Star Wars: Episode II - Attack of the Clones
(2002) dir. George Lucas
viewed: 07/02/02 at Fremont Theater, San Luis Obispo, CA
If you had told me at age 10 or so that when a new Star Wars movie would come out that it would take me over a month and a half to finally get to the cinema to see it, I would really never have been able to comprehend such a possibility.
And yet, it was so.
I was indeed a rabid Star Wars fan as a kid, but even by 1983’s Star Wars: Episode VI - Return of the Jedi, I was getting over it. When the first two came out, I was at prime target audience age, 8 and 11, respectively. But by 1983, the whole thing was already wearing thin. Some nearly twenty years later, when the second wave of films started coming out, I was a much more cynical film student, and the film was much, much worse.
One actual excuse that I have for waiting to see this film is that I had been hoping to catch a digital screening of it and the times that it played didn’t sync up with my schedule. I held out a while, but when the opportunity arose to see it in the beautiful Fremont Theater of downtown San Luis Obispo, I decided that that was good enough. The Fremont is a beautiful art deco single-screen cinema that I always enjoy seeing films in.
What can I say about this film. These Star Wars films are ridiculously over-analyzed, not necessarily by theorists or hardcore academics, but by far too numerous fans, etc., so much so that almost any ground I would cover would easily have been pre-tread by thousands already.
I guess that has been part of my problem with this film series as an adult (and former film student). The experience of these films for me as a child was one of genuine excitement and rapture. But this intense sensation was not unique at all. The films are so adopted by so many in such more intense and massive proportions, that my feelings seem well-diminished in comparison.
And this feeling of cynicism is probably not uncommon either. It is probably akin to every intense experience that one has that one later realizes is not personal but universal. Maybe it’s simply tied into an evolving world view that sees the self as less of something distinct and more just a jot in the mass of humanity, not even distinguished by some of the more extreme sensations that have played out in life.
Have I digressed, or what?
This film has some terrible acting. And awful dialogue. In the more personal love scenes between Anakin and Padme, it is downright embarrassing and atrocious. It’s stunningly bad. The worst part might be the love scenes where they are frolicking in the field. It’s like a deoderant commercial. Only worse. It almost is beyond description.

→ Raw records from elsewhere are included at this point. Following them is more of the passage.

According to ML-r²SCAN+rVV10 with HSE06 band edges, Vac_Cu in orthorhombic KCuTe (space group Pnma) (remark: further charges may be stable) has a transition level above valence band (0/-1) of 0.33 eV.

At the ML-HSE06 level, Cl_S in tetragonal BaS3 (space group P-42_1m) (remark: further charges may be stable) shows a transition level above valence band (0/-1) of 1.14 eV.

At the ML-HSE06 level, Li on Mg's site in MgCdSi2P4 (space group I-4) (remark: further charges may be stable) shows a transition level above valence band (0/-1) of 0.15 eV.

At the ML-DD-RSH-CAM level, S_F in monoclinic Ca2BiF (space group P2_1/c) (remark: further charges may be stable) shows a transition level above valence band (0/-1) of 0.36 eV.

At the ML-DD-RSH-CAM level, Li_Ca in trigonal Ca2ZrSnN4 (space group P321) (remark: further charges may be stable) shows a transition level above valence band (0/-1) of 0.31 eV.

According to ML-HSE06, Vac_Cu in monoclinic Cu3In2AlSe6 (space group C2) (remark: further charges may be stable) has a transition level above valence band (0/-1) of 0.04 eV.

According to ML-HSE06, Al on Zr's site in MgZrN2 (space group I41/amd) (remark: further charges may be stable) has a transition level above valence band (0/-1) of 0.00 eV.

According to ML-HSE06, Vac_B in orthorhombic MgB2O4 (space group Pmna) (remark: further charges may be stable) has a transition level above valence band (0/-1) of 1.94 eV.

According to ML-r²SCAN with HSE06 band edges, Li_Sr in orthorhombic ordered Ba0.75Sr0.25O (space group Cmmm) (remark: further charges may be stable) has a transition level above valence band (0/-1) of 0.45 eV.

According to ML-HSE06, Ce_Na in monoclinic Na3YSi6O15 (space group C2/m) (remark: further charges may be stable) has a transition level above valence band (0/-1) of 6.33 eV.

According to ML-r²SCAN with HSE06 band edges, C_O in 9R-BaSiO3 (remark: further charges may be stable) has a transition level above valence band (0/-1) of 2.73 eV.

According to ML-r²SCAN with HSE06 band edges, C_O in orthorhombic BaAl4O7 (space group Pnma) (remark: further charges may be stable) has a transition level above valence band (0/-1) of 3.23 eV.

That said, the whole first half of the film is pretty awful in that way. Somehow, the second half manages to redeem itself considerably. That is not to say that any of the bad things about it get any better,…the pace and narrative just pick up and the film moves more quickly. It’s a good distraction from its poorer qualities.
The funny thing is that I wound up enjoying it, seeing the storyline’s puzzle pieces click into place, tying into the whole epic story that had begun years before. So I would have to say that, yes,…despite myself, I did enjoy it.
A professor of mine many years ago pointed out that he thought that the original Star Wars trilogy was in some ways a personal representation of the locales of George Lucas’s life. Tatooine is Modesto, the desert town that was also the location of his American Graffiti (1973), also his birthplace. Later, he used the redwood forests of northern California as the edenic location for the finale, in which case the representation was quite literal.
I can’t recall all of the details of this analysis, hokey as it is, but Lucas does use real landscapes for location shooting that he transforms and envisions as unique planets. Each planet in the films has a corresponding place on Earth that it both “is” (was literally the location for the shoot) and “represents”, commenting on each location by what type of action takes place there or what type of characters inhabit it.
So maybe my professor wasn’t too far off in looking for the more personal story told behind the big epic.
Anyway, it was better than I thought it was going to be. And worse, too.